January’s higher-than-expected inflation prompted a revision in market forecasts for Fed rate cuts. Anticipated rate cuts reduced from around five to about four, possibly starting in June. We believe this adjustment aligns better with the Fed’s stance and our forecast of three to four rate cuts beginning mid-2024. The Fed may wait to observe inflation trends before acting.
The stock market continued its upward trend last month, marking a 24%+ increase since October and reaching record highs. This sustained rally is supported by positive factors such as anticipated Fed rate cuts and strong consumer activity. Stocks extended their gains last week, now showing a more than 6% increase since the beginning of 2024.
Corporate Earnings Reports
While the current market rally is strong, it’s not without its risks. Tech-driven leadership and high valuations raise concerns, alongside uncertainties about the Fed’s ability to balance economic growth and inflation. However, we believe the market still has room to grow, backed by solid earnings. Historically, market performance aligns with corporate earnings, which have been trending upward, providing confidence in the market’s resilience. The recent stock market surge hinges on strong corporate earnings in 2024, following a year where earnings grew slightly while the market soared. So far, fourth-quarter earnings have beaten expectations by over 7%, with S&P 500 profits rising 6.8% year-over-year, providing a positive start for the new year.

> **Exercise prompt**
According to the document excerpt, by how much have fourth-quarter earnings beaten expectations so far?

> **Data listing**
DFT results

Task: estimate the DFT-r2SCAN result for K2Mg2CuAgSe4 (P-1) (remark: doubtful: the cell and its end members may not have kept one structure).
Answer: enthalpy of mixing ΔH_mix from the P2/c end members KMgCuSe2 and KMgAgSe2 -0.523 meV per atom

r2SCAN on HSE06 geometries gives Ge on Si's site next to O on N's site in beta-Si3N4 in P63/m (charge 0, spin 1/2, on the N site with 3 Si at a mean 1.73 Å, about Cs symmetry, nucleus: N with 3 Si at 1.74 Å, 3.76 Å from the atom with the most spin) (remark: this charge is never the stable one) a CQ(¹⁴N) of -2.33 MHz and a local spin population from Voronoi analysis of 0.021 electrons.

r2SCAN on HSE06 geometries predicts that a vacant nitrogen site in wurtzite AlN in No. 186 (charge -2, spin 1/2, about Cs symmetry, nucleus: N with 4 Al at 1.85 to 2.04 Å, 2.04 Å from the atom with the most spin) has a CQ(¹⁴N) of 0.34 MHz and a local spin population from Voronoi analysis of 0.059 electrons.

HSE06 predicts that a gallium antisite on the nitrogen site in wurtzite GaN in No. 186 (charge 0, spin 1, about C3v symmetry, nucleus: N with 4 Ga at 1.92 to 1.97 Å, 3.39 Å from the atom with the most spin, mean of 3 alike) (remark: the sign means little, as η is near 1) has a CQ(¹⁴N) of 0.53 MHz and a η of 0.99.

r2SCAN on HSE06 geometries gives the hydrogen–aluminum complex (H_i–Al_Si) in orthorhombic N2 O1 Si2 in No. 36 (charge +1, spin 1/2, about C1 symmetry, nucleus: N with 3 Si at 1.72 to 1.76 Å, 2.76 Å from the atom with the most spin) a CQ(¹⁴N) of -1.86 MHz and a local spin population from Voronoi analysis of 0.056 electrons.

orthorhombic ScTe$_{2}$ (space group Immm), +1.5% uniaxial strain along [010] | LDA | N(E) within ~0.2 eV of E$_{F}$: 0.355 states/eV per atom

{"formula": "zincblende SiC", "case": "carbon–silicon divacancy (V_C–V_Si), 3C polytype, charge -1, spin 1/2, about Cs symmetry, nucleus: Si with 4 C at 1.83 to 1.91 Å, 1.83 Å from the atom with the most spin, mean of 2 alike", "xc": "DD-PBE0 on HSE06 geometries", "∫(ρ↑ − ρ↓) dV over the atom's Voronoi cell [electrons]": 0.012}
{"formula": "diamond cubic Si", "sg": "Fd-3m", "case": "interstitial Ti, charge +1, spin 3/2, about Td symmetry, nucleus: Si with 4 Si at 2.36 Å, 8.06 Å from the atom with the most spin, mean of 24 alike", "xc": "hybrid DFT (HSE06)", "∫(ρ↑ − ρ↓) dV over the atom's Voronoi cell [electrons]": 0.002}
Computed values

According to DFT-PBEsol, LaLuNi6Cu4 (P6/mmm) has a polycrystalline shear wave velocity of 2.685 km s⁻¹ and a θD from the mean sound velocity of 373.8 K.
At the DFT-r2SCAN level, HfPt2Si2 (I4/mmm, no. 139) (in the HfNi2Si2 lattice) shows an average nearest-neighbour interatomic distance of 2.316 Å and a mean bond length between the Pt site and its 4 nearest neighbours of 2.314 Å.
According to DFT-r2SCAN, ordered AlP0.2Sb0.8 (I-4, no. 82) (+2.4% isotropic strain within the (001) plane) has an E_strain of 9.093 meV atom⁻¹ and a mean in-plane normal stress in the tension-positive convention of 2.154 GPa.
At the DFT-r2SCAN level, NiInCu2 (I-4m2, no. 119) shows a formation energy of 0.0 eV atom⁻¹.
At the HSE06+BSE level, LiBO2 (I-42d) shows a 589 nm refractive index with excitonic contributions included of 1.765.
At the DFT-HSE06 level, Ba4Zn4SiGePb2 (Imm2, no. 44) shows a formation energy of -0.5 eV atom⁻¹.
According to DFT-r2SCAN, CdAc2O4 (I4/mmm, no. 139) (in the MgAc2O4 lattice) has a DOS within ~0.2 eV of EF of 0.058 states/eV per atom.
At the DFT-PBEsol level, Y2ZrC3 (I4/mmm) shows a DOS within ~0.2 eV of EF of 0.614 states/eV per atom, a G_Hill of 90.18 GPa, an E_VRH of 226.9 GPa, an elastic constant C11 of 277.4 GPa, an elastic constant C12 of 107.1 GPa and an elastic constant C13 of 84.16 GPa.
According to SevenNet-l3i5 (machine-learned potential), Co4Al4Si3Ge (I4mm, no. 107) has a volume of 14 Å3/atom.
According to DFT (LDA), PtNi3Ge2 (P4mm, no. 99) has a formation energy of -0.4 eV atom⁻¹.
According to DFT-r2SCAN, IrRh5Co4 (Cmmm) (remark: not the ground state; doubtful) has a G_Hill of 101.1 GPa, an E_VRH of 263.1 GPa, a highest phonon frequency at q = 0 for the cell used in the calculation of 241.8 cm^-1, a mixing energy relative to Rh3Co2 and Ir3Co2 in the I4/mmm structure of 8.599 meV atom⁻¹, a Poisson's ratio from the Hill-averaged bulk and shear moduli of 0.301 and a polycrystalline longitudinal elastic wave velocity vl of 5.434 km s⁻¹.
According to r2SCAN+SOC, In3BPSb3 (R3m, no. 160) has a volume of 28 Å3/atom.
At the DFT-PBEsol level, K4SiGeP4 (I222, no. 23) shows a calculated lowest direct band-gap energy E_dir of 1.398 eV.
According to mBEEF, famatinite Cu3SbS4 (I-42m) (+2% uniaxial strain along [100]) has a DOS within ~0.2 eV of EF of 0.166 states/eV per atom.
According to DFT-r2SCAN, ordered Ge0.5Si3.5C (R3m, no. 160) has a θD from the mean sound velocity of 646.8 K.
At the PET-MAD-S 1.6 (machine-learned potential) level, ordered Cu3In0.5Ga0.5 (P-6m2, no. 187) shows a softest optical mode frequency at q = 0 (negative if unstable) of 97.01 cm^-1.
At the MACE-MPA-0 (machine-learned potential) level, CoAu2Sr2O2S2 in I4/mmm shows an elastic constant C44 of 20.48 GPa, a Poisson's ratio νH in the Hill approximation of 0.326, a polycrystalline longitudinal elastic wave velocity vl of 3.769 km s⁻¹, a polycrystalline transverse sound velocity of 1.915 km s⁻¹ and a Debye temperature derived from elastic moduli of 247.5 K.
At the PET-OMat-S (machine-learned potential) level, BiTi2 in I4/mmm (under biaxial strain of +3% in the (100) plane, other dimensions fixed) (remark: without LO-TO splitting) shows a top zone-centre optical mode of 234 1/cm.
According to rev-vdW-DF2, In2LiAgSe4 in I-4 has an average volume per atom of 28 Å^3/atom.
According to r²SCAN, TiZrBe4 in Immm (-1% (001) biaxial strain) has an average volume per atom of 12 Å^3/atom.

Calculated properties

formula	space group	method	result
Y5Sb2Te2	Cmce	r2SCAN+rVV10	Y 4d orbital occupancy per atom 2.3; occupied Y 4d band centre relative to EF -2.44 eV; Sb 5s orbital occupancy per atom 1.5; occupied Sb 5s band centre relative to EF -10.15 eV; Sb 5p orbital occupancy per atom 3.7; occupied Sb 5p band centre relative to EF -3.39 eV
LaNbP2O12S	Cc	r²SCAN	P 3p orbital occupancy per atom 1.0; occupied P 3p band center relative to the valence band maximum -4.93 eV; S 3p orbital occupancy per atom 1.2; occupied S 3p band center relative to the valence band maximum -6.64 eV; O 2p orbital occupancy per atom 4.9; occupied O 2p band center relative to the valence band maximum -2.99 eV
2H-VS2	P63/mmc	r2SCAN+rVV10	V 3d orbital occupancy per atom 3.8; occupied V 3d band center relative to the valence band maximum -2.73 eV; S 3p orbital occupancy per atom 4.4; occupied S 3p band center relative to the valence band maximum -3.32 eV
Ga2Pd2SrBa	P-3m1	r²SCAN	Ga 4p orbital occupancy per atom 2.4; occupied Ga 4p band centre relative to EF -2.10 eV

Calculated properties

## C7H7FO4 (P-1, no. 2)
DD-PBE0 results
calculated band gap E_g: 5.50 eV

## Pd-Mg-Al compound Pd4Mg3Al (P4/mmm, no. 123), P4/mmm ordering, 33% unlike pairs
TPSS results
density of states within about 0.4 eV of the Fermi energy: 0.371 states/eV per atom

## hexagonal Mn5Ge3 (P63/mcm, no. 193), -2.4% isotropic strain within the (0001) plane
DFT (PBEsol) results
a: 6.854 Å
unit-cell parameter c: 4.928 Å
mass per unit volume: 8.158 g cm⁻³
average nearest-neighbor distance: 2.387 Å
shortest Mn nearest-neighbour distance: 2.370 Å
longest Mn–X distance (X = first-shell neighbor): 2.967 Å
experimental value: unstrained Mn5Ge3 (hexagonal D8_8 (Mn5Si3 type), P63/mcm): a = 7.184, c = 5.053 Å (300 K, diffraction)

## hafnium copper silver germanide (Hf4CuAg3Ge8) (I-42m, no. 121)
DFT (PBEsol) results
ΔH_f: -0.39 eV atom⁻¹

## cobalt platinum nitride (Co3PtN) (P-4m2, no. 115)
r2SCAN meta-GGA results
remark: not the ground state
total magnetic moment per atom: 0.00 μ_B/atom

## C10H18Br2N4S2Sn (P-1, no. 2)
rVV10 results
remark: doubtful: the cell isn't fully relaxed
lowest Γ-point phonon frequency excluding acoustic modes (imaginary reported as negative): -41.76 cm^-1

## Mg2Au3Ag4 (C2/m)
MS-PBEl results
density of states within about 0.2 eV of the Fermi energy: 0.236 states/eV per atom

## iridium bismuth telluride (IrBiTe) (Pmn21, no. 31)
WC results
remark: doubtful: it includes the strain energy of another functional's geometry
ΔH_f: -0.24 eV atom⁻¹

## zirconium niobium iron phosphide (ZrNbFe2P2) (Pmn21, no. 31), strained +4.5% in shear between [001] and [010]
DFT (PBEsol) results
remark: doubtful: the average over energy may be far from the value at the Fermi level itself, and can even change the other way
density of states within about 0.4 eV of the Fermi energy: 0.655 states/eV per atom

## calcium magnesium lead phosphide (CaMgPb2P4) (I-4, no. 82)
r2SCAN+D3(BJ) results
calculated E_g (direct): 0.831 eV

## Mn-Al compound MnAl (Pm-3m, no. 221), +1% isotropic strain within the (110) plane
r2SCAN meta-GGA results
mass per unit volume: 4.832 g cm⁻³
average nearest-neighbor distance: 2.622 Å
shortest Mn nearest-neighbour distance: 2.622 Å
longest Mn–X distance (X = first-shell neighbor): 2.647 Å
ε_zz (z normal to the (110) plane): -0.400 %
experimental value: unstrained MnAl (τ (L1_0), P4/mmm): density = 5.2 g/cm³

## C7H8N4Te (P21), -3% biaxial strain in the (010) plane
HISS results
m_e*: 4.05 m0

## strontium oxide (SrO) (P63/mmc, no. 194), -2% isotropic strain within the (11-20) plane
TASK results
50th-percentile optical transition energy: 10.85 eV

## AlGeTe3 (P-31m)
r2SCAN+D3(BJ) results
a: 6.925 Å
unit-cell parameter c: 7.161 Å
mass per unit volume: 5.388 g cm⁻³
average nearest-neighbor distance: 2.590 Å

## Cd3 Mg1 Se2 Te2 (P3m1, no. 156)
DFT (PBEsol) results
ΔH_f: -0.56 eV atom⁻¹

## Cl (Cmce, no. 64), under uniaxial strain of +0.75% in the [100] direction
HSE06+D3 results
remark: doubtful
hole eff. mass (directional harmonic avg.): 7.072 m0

==

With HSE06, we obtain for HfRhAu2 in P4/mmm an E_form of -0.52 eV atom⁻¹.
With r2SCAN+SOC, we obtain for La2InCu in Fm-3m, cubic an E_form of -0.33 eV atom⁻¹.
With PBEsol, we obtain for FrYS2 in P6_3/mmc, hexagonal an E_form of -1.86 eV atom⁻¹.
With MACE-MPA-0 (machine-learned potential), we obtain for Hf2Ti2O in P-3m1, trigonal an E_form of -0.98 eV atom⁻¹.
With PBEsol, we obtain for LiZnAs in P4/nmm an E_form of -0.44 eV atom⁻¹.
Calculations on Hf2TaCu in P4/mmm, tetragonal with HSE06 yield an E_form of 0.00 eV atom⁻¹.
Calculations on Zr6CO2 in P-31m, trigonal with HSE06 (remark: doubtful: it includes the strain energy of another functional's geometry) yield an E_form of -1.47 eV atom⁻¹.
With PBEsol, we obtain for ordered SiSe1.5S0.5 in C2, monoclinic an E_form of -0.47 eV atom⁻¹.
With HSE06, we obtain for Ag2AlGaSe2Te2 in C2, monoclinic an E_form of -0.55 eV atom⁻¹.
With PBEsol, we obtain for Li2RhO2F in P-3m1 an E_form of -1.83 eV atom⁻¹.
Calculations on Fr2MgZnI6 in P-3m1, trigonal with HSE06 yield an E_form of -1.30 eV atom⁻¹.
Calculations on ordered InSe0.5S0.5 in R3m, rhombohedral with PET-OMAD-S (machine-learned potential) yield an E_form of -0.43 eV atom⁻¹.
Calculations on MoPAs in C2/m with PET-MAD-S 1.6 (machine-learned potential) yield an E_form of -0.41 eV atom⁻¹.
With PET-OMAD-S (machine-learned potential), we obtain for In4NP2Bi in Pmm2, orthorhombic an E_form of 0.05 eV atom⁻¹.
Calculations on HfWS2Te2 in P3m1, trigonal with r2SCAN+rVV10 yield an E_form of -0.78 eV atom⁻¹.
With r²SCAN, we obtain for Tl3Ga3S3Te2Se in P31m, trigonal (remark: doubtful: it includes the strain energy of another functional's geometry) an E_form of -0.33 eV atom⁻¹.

* * *

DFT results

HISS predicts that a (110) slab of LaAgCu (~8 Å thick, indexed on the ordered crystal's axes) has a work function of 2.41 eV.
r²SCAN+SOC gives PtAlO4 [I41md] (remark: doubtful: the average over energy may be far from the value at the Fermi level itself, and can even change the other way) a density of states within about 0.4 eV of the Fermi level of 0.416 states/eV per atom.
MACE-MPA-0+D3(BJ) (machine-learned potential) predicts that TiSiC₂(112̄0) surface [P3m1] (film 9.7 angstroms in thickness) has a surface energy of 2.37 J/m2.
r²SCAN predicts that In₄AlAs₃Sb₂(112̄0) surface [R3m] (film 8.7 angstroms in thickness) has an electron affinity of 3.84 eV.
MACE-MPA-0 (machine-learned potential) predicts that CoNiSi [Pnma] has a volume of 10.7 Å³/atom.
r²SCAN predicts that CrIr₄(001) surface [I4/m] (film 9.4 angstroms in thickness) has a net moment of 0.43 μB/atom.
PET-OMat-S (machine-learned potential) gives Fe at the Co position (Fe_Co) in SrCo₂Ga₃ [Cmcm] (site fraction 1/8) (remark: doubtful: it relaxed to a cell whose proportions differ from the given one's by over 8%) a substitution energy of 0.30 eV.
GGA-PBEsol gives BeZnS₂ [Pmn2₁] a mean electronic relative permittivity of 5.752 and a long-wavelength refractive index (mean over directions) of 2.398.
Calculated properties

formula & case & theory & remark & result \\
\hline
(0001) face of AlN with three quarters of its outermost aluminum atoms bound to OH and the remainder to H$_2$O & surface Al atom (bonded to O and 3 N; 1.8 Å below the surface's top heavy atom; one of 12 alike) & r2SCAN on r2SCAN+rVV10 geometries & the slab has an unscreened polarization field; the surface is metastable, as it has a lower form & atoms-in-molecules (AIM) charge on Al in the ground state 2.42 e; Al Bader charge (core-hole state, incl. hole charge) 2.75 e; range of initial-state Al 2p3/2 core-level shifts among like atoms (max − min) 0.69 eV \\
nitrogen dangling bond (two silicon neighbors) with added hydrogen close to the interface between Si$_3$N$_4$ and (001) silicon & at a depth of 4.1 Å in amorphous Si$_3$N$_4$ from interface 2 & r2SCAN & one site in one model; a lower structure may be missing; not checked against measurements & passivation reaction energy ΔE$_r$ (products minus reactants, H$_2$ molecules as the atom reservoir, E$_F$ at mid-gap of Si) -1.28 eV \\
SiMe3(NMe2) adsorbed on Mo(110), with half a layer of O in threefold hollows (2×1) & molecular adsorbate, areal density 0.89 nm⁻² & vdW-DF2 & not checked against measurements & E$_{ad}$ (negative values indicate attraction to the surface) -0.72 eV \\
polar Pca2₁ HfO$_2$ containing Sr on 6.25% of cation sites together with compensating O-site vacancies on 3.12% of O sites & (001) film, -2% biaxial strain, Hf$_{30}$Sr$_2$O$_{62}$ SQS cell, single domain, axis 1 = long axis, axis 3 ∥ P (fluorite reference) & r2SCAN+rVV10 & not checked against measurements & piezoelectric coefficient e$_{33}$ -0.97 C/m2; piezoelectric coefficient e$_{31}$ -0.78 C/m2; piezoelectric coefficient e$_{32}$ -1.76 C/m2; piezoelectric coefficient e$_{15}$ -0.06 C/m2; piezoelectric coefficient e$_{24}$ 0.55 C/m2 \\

> **Answer**
By over 7%.